Visual Slideshow

Joyner Library holds first Edible Book Festival

April 3, 2012

By Jeannine Manning Hutson
ECU News Services

A grilled mockingbird, a chocolate pie representing “The Help,” and a battle scene constructed with Peeps and graham cracker fortress walls from “A Storm of Swords” by George R.R. Martin were some of the creations submitted for the first Edible Book Festival at Joyner Library held March 31.

With 26 entries and 80 attendees, the event raised $300 for the library's preservation and conservation fund. The fund provides equipment, tools, and materials to ensure that collections are available for future generations.

Winning entries are as follows:
  • Most Edible: “Rabbit Finds a Way” created by Dana Raper, based on the book with the same title by Judy Delton.
  • Least Edible: “The Tiny Seed” created by Tracie Hampton, based on the book of the same name by Eric Carle.
  • Wittiest: “To Grill (Kill) a Mockingbird” created by Victoria Sexton, based on the book “To Kill a Mockingbird” by Harper Lee.
  • Best Youth Entry: “Insects” created by Shawn Bingham, based on the book with the same title by Jenny Tesar.
  • Best in Show: “Four Mice Deep in the Jungle” created by Jane Lawrence, based on the book with the same title by Geronimo Stilton.
“It was exciting to host our very first Edible Book Festival at Joyner Library. It’s a great way to promote reading and the appreciation of books through a creative interpretation that is fun and also delicious,” said Eleanor Cook, assistant director for Technical Services at Joyner Library.

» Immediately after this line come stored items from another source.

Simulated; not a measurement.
{"series": "infrared bands: on hydroxylated monoclinic HfO₂(-111), with 2.3 terminal OH and 2.3 bridging OH per nm²: a precursor of Si binds at O–H and loses NMe₂ as HNMe₂", "what_changes": "the rest of the precursor", "about": "These values are gathered from the members' own records, and the series may have further members that aren't given here. A pair of members is compared in the methods that have both. The methods disagree on it if two put it in opposite orders, each by more than any stated margin, and it's otherwise too close to tell if one is within that margin. Signs are counted likewise. A percentage is null where the mean size is within the margin. Agreement between methods doesn't show that they're right.", "quantities": [{"quantity": "the harmonic wavenumber of the mean C–H stretch of CH₃ on M, after the step, in cm⁻¹", "methods_and_checks": ["Plane-wave PAW DFT on slabs in VASP 6.6.1, with each method's force constants at its own minimum, for the atoms around the named group alone. In the quantity's name, M stands for an added group's central atom, A for one of the face's own atoms other than C, N, O or a chalcogen, and Hal for a halogen. A mean is over r²SCAN+rVV10's modes of that motion, by our code's assignment, whatever their phase or intensity, so neither it nor a highest mode need be where a member's band peaks. The other methods' modes are matched to those. Anharmonicity, which these values lack, lowers a stretch of H by about 4%, or more if it's hydrogen-bonded. Against 27 measured bands of groups on oxides and nitrides, mostly as powders or films, r²SCAN+rVV10's wavenumbers (with anharmonicity for stretches of H, and otherwise harmonic) are a median 1.5% off, or 27 cm⁻¹, with 11 too high. 25 are within 6%, and the worst is 9% off. Of 24 differences of 20 cm⁻¹ or more between like bands, 19 have the right sign, and their median error is 60%. 2 more measured bands couldn't be matched with a calculated one. 1 hadn't finished, and couldn't turn the verdict. That missed our marks, which were a median of 2.5%, nine in ten within 6%, four signs in five, and differences to 50%."], "members": [{"member": "SiMe₂(NMe₂)₂", "note": "Here it's the mean C–H stretch of CH₃ on Si.", "r²SCAN+rVV10": 3052.0, "rev-vdW-DF2": 2974.0, "PBEsol": 2984.0}, {"member": "SiMe₃(NMe₂)", "note": "Here it's the mean C–H stretch of CH₃ on Si.", "r²SCAN+rVV10": 3054.0, "rev-vdW-DF2": 2977.0, "PBEsol": 2996.0}], "agreement": {"margin": 10.0, "all methods": {"on_each_member's_sign": {"agree": 2, "disagree": 0}, "on_each_pair's_order": {"agree": 0, "disagree": 0, "too_close_to_tell": 1}}, "rev-vdW-DF2 against r²SCAN+rVV10": {"on_each_member's_sign": {"agree": 2, "disagree": 0}, "on_each_pair's_order": {"agree": 0, "disagree": 0, "too_close_to_tell": 1}, "mean_difference": -77.5, "mean_absolute_difference_as_percent_of_the_mean_size": 2.5, "mean_absolute_difference_in_changes_between_members_as_percent_of_their_mean_size": null}, "PBEsol against r²SCAN+rVV10": {"on_each_member's_sign": {"agree": 2, "disagree": 0}, "on_each_pair's_order": {"agree": 0, "disagree": 0, "too_close_to_tell": 1}, "mean_difference": -63.0, "mean_absolute_difference_as_percent_of_the_mean_size": 2.1, "mean_absolute_difference_in_changes_between_members_as_percent_of_their_mean_size": null}}}, {"quantity": "the harmonic wavenumber of the mean umbrella of CH₃ on M, after the step, in cm⁻¹", "methods_and_checks": ["Plane-wave PAW DFT on slabs in VASP 6.6.1, with each method's force constants at its own minimum, for the atoms around the named group alone. In the quantity's name, M stands for an added group's central atom, A for one of the face's own atoms other than C, N, O or a chalcogen, and Hal for a halogen. A mean is over r²SCAN+rVV10's modes of that motion, by our code's assignment, whatever their phase or intensity, so neither it nor a highest mode need be where a member's band peaks. The other methods' modes are matched to those. Anharmonicity, which these values lack, lowers a stretch of H by about 4%, or more if it's hydrogen-bonded. Against 27 measured bands of groups on oxides and nitrides, mostly as powders or films, r²SCAN+rVV10's wavenumbers (with anharmonicity for stretches of H, and otherwise harmonic) are a median 1.5% off, or 27 cm⁻¹, with 11 too high. 25 are within 6%, and the worst is 9% off. Of 24 differences of 20 cm⁻¹ or more between like bands, 19 have the right sign, and their median error is 60%. 2 more measured bands couldn't be matched with a calculated one. 1 hadn't finished, and couldn't turn the verdict. That missed our marks, which were a median of 2.5%, nine in ten within 6%, four signs in five, and differences to 50%."], "members": [{"member": "SiMe₂(NMe₂)₂", "note": "Here it's the mean umbrella of CH₃ on Si.", "r²SCAN+rVV10": 1261.0, "rev-vdW-DF2": 1233.0, "PBEsol": 1203.0}, {"member": "SiMe₃(NMe₂)", "note": "Here it's the mean umbrella of CH₃ on Si.", "r²SCAN+rVV10": 1265.0, "rev-vdW-DF2": 1238.0, "PBEsol": 1210.0}], "agreement": {"margin": 10.0, "all methods": {"on_each_member's_sign": {"agree": 2, "disagree": 0}, "on_each_pair's_order": {"agree": 0, "disagree": 0, "too_close_to_tell": 1}}, "rev-vdW-DF2 against r²SCAN+rVV10": {"on_each_member's_sign": {"agree": 2, "disagree": 0}, "on_each_pair's_order": {"agree": 0, "disagree": 0, "too_close_to_tell": 1}, "mean_difference": -27.5, "mean_absolute_difference_as_percent_of_the_mean_size": 2.2, "mean_absolute_difference_in_changes_between_members_as_percent_of_their_mean_size": null}, "PBEsol against r²SCAN+rVV10": {"on_each_member's_sign": {"agree": 2, "disagree": 0}, "on_each_pair's_order": {"agree": 0, "disagree": 0, "too_close_to_tell": 1}, "mean_difference": -56.5, "mean_absolute_difference_as_percent_of_the_mean_size": 4.5, "mean_absolute_difference_in_changes_between_members_as_percent_of_their_mean_size": null}}}]}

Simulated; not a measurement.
{"formula": "ScB12C2", "space_group": "Imma", "property": "relaxed structure and formation energy", "method": {"name": "r²SCAN", "program": "dft", "known_error": "On alloys and other crystals with few anions or none in our tests, it missed measured formation enthalpies by 0.05 eV per atom and volumes by 1.5% on average. Its competing phases and elements may have used any of our builds. Put on one zero, their energies agreed within 0.13 meV per atom in nine of ten, but about one magnetic run in fifty ended in another state."}, "notes": ["A learned potential took the relaxation's first steps, and DFT finished it. No distortion of lower symmetry was looked for, except any that an order of spins or orbitals brings, so the crystal may be unstable against one.", "The hull is built from a list of measured and predicted phases of these elements, in the same method. Most of those were relaxed by a learned potential and then loosely by DFT, which in a few left the potential's cell as it was.", "In our tests the cohesive energies of 22 transition metals missed by 0.4 eV per atom on average, and a compound carries its elements' errors in proportion.", "The states at the Fermi level are averaged over about 0.1 eV.", "A label such as B1 counts that element's sites, in the structure's order.", "The formation energy is relative to hcp Sc (ferromagnetic in r²SCAN, unlike the real metal; the moments lower that metal by about 40 meV per Sc atom), α-rhombohedral B and graphite.", "Our list of phases has no other structure of this formula, so none was compared."], "caution": "Some of these results are doubtful; see the notes after them.", "structure": {"cell": {"a": 5.579, "b": 9.894, "c": 7.922}, "sites": [["Sc", "4e", 0, 0.25, 0.1494], ["B", "8h", 0, 0.0966, 0.6787], ["B", "8h", 0, 0.1672, 0.4732], ["B", "16j", 0.1632, 0.0608, 0.3396], ["B", "16j", 0.2388, 0.0858, 0.948], ["C", "8h", 0, 0.1632, 0.869]], "relaxed_in": "r²SCAN", "before_relaxation": {"source": "a guess, made by putting other elements into another crystal's structure, and relaxing or resizing it with learned potentials", "space_group": "Imma", "cell": {"a": 5.624, "b": 9.89, "c": 7.925}, "sites": [["Sc", "4e", 0, 0.25, 0.1442], ["B", "8h", 0, 0.0946, 0.6788], ["B", "8h", 0, 0.1672, 0.4767], ["B", "16j", 0.1625, 0.0634, 0.3403], ["B", "16j", 0.2406, 0.0856, 0.948], ["C", "8h", 0, 0.1613, 0.8701]]}}, "values": {"formation_energy_eV_per_atom": -0.263, "energy_above_hull_meV_per_atom": 5, "cohesive_energy_eV_per_atom": 6.5, "band_gap_eV": 0.0, "states_at_fermi_level_per_eV_per_atom": 0.07, "unenhanced_sommerfeld_coefficient_mJ_per_K2_per_mol_of_atoms": 0.16, "density_g_per_cm3": 3.02, "volume_Å3_per_atom": 7.29, "magnetic_order": "antiferromagnetic", "kind_of_order_is_decided_in_this_method": true, "net_moment_μB_per_formula_unit": 0.0, "dimensions_of_bonding": 3, "is_polar": false, "nearest_neighbours_Å": {"B–B": 1.64, "B–C": 1.64, "Sc–C": 2.38}, "neighbours": {"Sc": "2 C at 2.38 Å, 14 B at 2.57 to 2.69 Å and 2 Sc at 3.21 Å [4 more B at 3.07 Å]", "B1": "1 C at 1.64 Å and 5 B (3 at 1.77 and 2 at 1.81 Å)", "B2": "6 B at 1.64 to 1.78 Å and 1 Sc at 2.69 Å", "B3": "6 B at 1.72 to 1.82 Å and 2 Sc at 2.57 and 2.65 Å", "B4": "1 C at 1.66 Å, 5 B at 1.77 to 1.89 Å and 1 Sc at 2.64 Å", "C": "3 B (1 at 1.64 and 2 at 1.66 Å), 1 C at 1.72 Å and 1 Sc at 2.38 Å"}, "lowest_mixture_of_other_formulas": [{"formula": "B4C", "space_group": "Cm", "share_of_atoms": 0.667, "formation_energy_eV_per_atom": -0.127, "structure_is_from": "the Materials Project"}, {"formula": "ScB12", "space_group": "Fm-3m", "share_of_atoms": 0.173, "formation_energy_eV_per_atom": -0.227, "structure_is_from": "the Materials Project"}, {"formula": "ScB2", "space_group": "P6/mmm", "share_of_atoms": 0.16, "formation_energy_eV_per_atom": -0.903, "structure_is_from": "the Materials Project"}], "energy_above_that_mixture_meV_per_atom": 5}, "notes_on_the_results": {"notes": ["The relaxed crystal is itself among the listed phases, one built by analogy with a form of MgB₁₂C₂.", "DFT often gives a metal weak moments that the real one lacks, so this one's may not be real.", "Its Fermi level lies about 1.5 eV above a gap of about 0.8 eV, with 4 electrons between them for every 60 atoms."]}, "run_times": {"relaxation_and_ground_state": ["The learned potential PET-MAD, first guess at the structure, which DFT may not use (30 atoms): 18 s on 4 vCPUs (AMD EPYC).", "r²SCAN single point (30 atoms, 45 k-points, spin-polarised): 16 s on 4 vCPUs (AMD EPYC).", "r²SCAN single point, 16 runs: from 6 s (30 atoms, 160 k-points, light settings) to 47 s (60 atoms, 250 k-points, spin-polarised) on 16 vCPUs (AMD EPYC), summing to 4.9 min.", "r²SCAN relaxation, 3 runs (spin-polarised): from 21 s (30 atoms, 192 k-points, 7 steps) to 60 s (60 atoms, 250 k-points, 5 steps) on 16 vCPUs (AMD EPYC), summing to 2.0 min.", "r²SCAN single point with band energies (60 atoms, 250 k-points, bands at 116 k-points, spin-polarised): 79 s on 16 vCPUs (AMD EPYC).", "Together these used 2.2 vCPU-hours."]}}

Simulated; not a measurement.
{"formula": "CrF5", "space_group": "P2_12_12_1", "property": "effective masses", "method": {"name": "r²SCAN+U+rVV10 without spin–orbit coupling or phonons, as the bare bands' conductivity masses, averaged over each edge's carriers at 300 K", "program": "The DFT code and BoltzTraP2 26.3.1"}, "notes": ["A carrier's mass is the harmonic mean over directions.", "The distance to the next band is the least at one k-point, among the states within 0.1 eV of the edge.", "The moments are held in their order, which a real crystal may have lost at 300 K. Another order, even of nearly the same energy, can halve or double a heavy mass.", "Values are capped at 50 mₑ. A heavier mass is only rough, and the interpolation's noise can make it far too light.", "These masses can depend strongly on the U, and with the same U two codes differed by a quarter in one of our tests. Real carriers in such a crystal may hop as small polarons, which are left out.", "Coordinates of k are in the reciprocal axes of the conventional cell.", "The remaining notes are on the crystal's structure and ground state.", "In our tests on five chlorides and bromides, the gap in r²SCAN with a U was up to 1.5 eV too narrow. We have tested no fluoride, whose gap may be several eV too narrow.", "r²SCAN+U+rVV10 can choose the wrong magnetic order, or give one to a crystal that really has none."], "caution": "Some of these results are doubtful; see the notes after them.", "structure": {"cell": {"a": 5.052, "b": 5.097, "c": 12.605}, "sites": [["Cr", "4a", 0.2071, 0.1402, 0.4021], ["F", "4a", 0.0208, 0.347, 0.5095], ["F", "4a", 0.0725, 0.631, 0.1744], ["F", "4a", 0.1155, 0.0365, 0.8119], ["F", "4a", 0.1235, 0.8845, 0.4817], ["F", "4a", 0.1943, 0.558, 0.862]], "relaxed_in": "r²SCAN+U+rVV10 (U = 1 eV on Cr)", "starting_structure": "a guess, made by putting other elements into another crystal's structure, and relaxing or resizing it with learned potentials"}, "values": {"electron_mass_mₑ": "over 50", "electron_masses_by_direction_mₑ": {"along b": 32, "along a": "over 50", "along c": "over 50"}, "electron_density_of_states_mass_mₑ": 25, "effective_density_of_conduction_states_at_300_K_per_cm3": 3.2e+21, "conduction_bottom_at": "Γ", "distance_to_the_next_conduction_band_of_its_spin_eV": 0.0, "hole_mass_mₑ": 25, "hole_masses_by_direction_mₑ": {"along a": 8.7, "along b": "over 50", "along c": "over 50"}, "hole_density_of_states_mass_mₑ": 20, "effective_density_of_valence_states_at_300_K_per_cm3": 2.2e+21, "valence_top_at": "zone-boundary point k = (0.5, 0, 0.5)", "distance_to_the_next_valence_band_of_its_spin_eV": 0.0}, "ground_state": {"method": "r²SCAN+U+rVV10", "program": "dft", "energy_above_hull_meV_per_atom": 9, "magnetic_order": "antiferromagnetic"}, "notes_on_the_results": {"notes": ["Electrons, whose edge lies at Γ: 31.8 mₑ along b, 320 along a and 30000 along c, with a harmonic mean of 87. Their density-of-states mass, with all bands and valleys, is 25.4 mₑ. At the edge's own wavevector, the next band of its spin lies 0.03 eV higher. Among the states within 0.1 eV of the edge, that vertical distance falls to zero.", "Holes, whose edge lies at the zone-boundary point k = (0.5, 0, 0.5): 8.67 mₑ along a, 180 along b and 8500 along c, with a harmonic mean of 24.8. Their density-of-states mass, with all bands and valleys, is 19.6 mₑ. At the edge's own wavevector, the next band of its spin lies 0.03 eV lower. Among the states within 0.1 eV of the edge, that vertical distance falls to zero.", "The gap of these bands, 1.12 eV, is well under HSE06's, 3.15, but HSE06 can overstate the gaps of such compounds, so either may be the nearer.", "The remaining notes are on the crystal's structure and ground state.", "The crystal lies 9 meV per atom above another structure of this formula, one from the Materials Project in space group Pbcm."], "on_the_method": {"known_error": "We have no test on magnets or on bands as narrow as its electrons' and holes', whose masses depend strongly on the functional and the U, and whose real carriers often hop as small polarons."}}, "run_times": {"this_property": ["r²SCAN+U+rVV10 single point with band energies, 4 runs (24 atoms, 144 k-points, spin-polarised): from 44 s (bands at 40 k-points) to 2.6 min (bands at 320 k-points) on 16 vCPUs (AMD EPYC), summing to 6.4 min.", "BoltzTraP2, band interpolation and Boltzmann transport (24 atoms, 12 bands, 55 irreducible k-points): 6 s on 4 vCPUs (AMD EPYC).", "Together these used 1.7 vCPU-hours."]}}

The Edible Book Festival was initiated by Judith A. Hoffberg over a Thanksgiving turkey with book artists in 1999, and became an international event through the artist Béatrice Coron in 2000. This annual event has become a sensation at libraries across the country, said Cook.

The Joyner Library Edible Book Festival planning began last year after several library staff attended the festival held at Duke University, where the event has been held since 2006.

“What a wonderful sight it was to see the expressions on the faces of people as they observed so much color, so much creativity and so much fun at the Duke University Edible Book Festival in 2011. It was a true delight to be among the sightseers,” said Gloria Bradshaw, university library technician at Joyner Library.